Sen. Dick Durbin (D-Ill.) at the time declared that the banks "frankly own the place" -- and Senate Banking Committee Chairman Chris Dodd (D-Conn.) expressed frustration that President Obama's support for the measure was shaky. "They could have done -- there was always some ambivalence about this," Dodd said.

Since then, the situation for homeowners has only gotten worse. The administration's plan to protect 3 to 4 million homes over the next three years has barely reached 160,000 homeowners, and another 2 million are expected to lose their homes by the end of this year, according to prelimary Treasury figures.

Homeowners living around foreclosed properties are also being hurt. The nonpartisan Center for Responsible Lending expects at least 2.4 million more foreclosure filings in 2009, costing the roughly 70 million surrounding households a combined $500 billion in lost property value. By the end of 2012, the center projects 9 million foreclosures and $2 trillion in lost property value.
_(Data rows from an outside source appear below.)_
Learned estimates of DFT results for possibly hypothetical materials.

monolayer ZrNCl on PdTe2 by ML-r2SCAN+rVV10 with HSE06 band edges (remark: this method failed a lab check) → barrier height ΦBn 0.28 eV
PtTe/1L arsenene junction by ML-r2SCAN+rVV10 with HSE06 band edges (remark: this method failed a lab check) → barrier height ΦBn 1.10 eV
monolayer PtS2 on HfTe2 by ML-r2SCAN+rVV10 with HSE06 band edges (remark: this method failed a lab check) → barrier height ΦBn 0.68 eV
Ag (110)/1L GaTe junction by ML-r2SCAN+rVV10 with HSE06 band edges (remark: this method failed a lab check) → barrier height ΦBn 0.39 eV
Pt (100)/1L Bi₂Te₃ junction by ML-r2SCAN+rVV10 with HSE06 band edges (remark: this method failed a lab check) → barrier height ΦBn -0.44 eV
monolayer Bi2Te3 on In(101) by ML-r2SCAN+rVV10 with HSE06 band edges (remark: this method failed a lab check) → barrier height ΦBn -0.78 eV
MoSi₂ (110)/1L InSe junction by ML-r2SCAN+rVV10 with HSE06 band edges (remark: this method failed a lab check) → barrier height ΦBn 0.24 eV
NbS₂/1L SnSe junction by ML-r2SCAN+rVV10 with HSE06 band edges (remark: this method failed a lab check) → barrier height ΦBn 1.55 eV
Os (0001)/1L α-In₂Se₃ (tetrahedral In down) junction by ML-r2SCAN+rVV10 with HSE06 band edges (remark: this method failed a lab check) → barrier height ΦBn 0.13 eV
Pt (110)/1L WSe₂ junction by ML-r2SCAN+rVV10 with HSE06 band edges (remark: this method failed a lab check) → barrier height ΦBn 1.02 eV
Al (100)/1L MoTe₂ junction by ML-r2SCAN+rVV10 with HSE06 band edges (remark: this method failed a lab check) → barrier height ΦBn 0.63 eV
Au (100)/1L MoSSe (S side down) junction by ML-r2SCAN+rVV10 with HSE06 band edges (remark: this method failed a lab check) → barrier height ΦBn 0.51 eV
Bi (011̄2)/1L SnSe₂ junction by ML-r2SCAN+rVV10 with HSE06 band edges (remark: this method failed a lab check) → barrier height ΦBn 0.12 eV
PdBi₂/1L Sb₂Te₃ junction by ML-r2SCAN+rVV10 with HSE06 band edges (remark: this method failed a lab check) → barrier height ΦBn -0.26 eV
Cr (110)/1L GaSe junction by ML-r2SCAN+rVV10 with HSE06 band edges (remark: this method failed a lab check) → barrier height ΦBn 0.93 eV
Fe (110)/1L MoSe₂ junction by ML-r2SCAN+rVV10 with HSE06 band edges (remark: this method failed a lab check) → barrier height ΦBn 0.79 eV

Rh$_3$Ga$_{13}$ [Amm2, No. 38] by ML-r²SCAN → Im(ε) at 633 nm 33
BeGe$_2$As$_2$ [R$\bar{3}$m, No. 166] by ML-r2SCAN+rVV10 → Im(ε) at 633 nm 16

Dodd deemed the administration's response to the problem "disgraceful" in a hearing two weeks ago. "Everybody understands that getting out of this broader crisis requires that we stabilize our housing market and stem the tide of foreclosures," he said.

That would require the banks to fundamentally change their business practices, however. Banks still have powerful incentives to go to foreclosure rather than work out mortgage modifications.

Tuesday's meeting was prefaced by a harsh July 9 letter from Treasury Secretary Tim Geithner and Housing and Urban Development Secretary Shaun Donovan to the 27 participating mortgage-servicers, telling them to make more and better loan modifications.

Next month, the administration says, it will announce performance results for each company -- how many modifications each has made, how quickly and so on. If the banks haven't made progress by then, that might at least give Durbin, who has said he'll push to legislate bankruptcy reform again, a new opening. Then again, the banks might just buy another victory.

While Treasury and Housing officials meet with the banks Tuesday, protesters led by ACORN plan to rally outside the Washington office of Goldman Sachs, which along with Litton Loan Services still refuses to join the Obama administration's Home Affordable Modification Program and renegotiate with homeowners facing bankruptcy. ACORN released a policy paper Monday night targeting TARP recipients who are still dragging their heels on mortgage modifications or, like Goldman, outright refusing to consider them.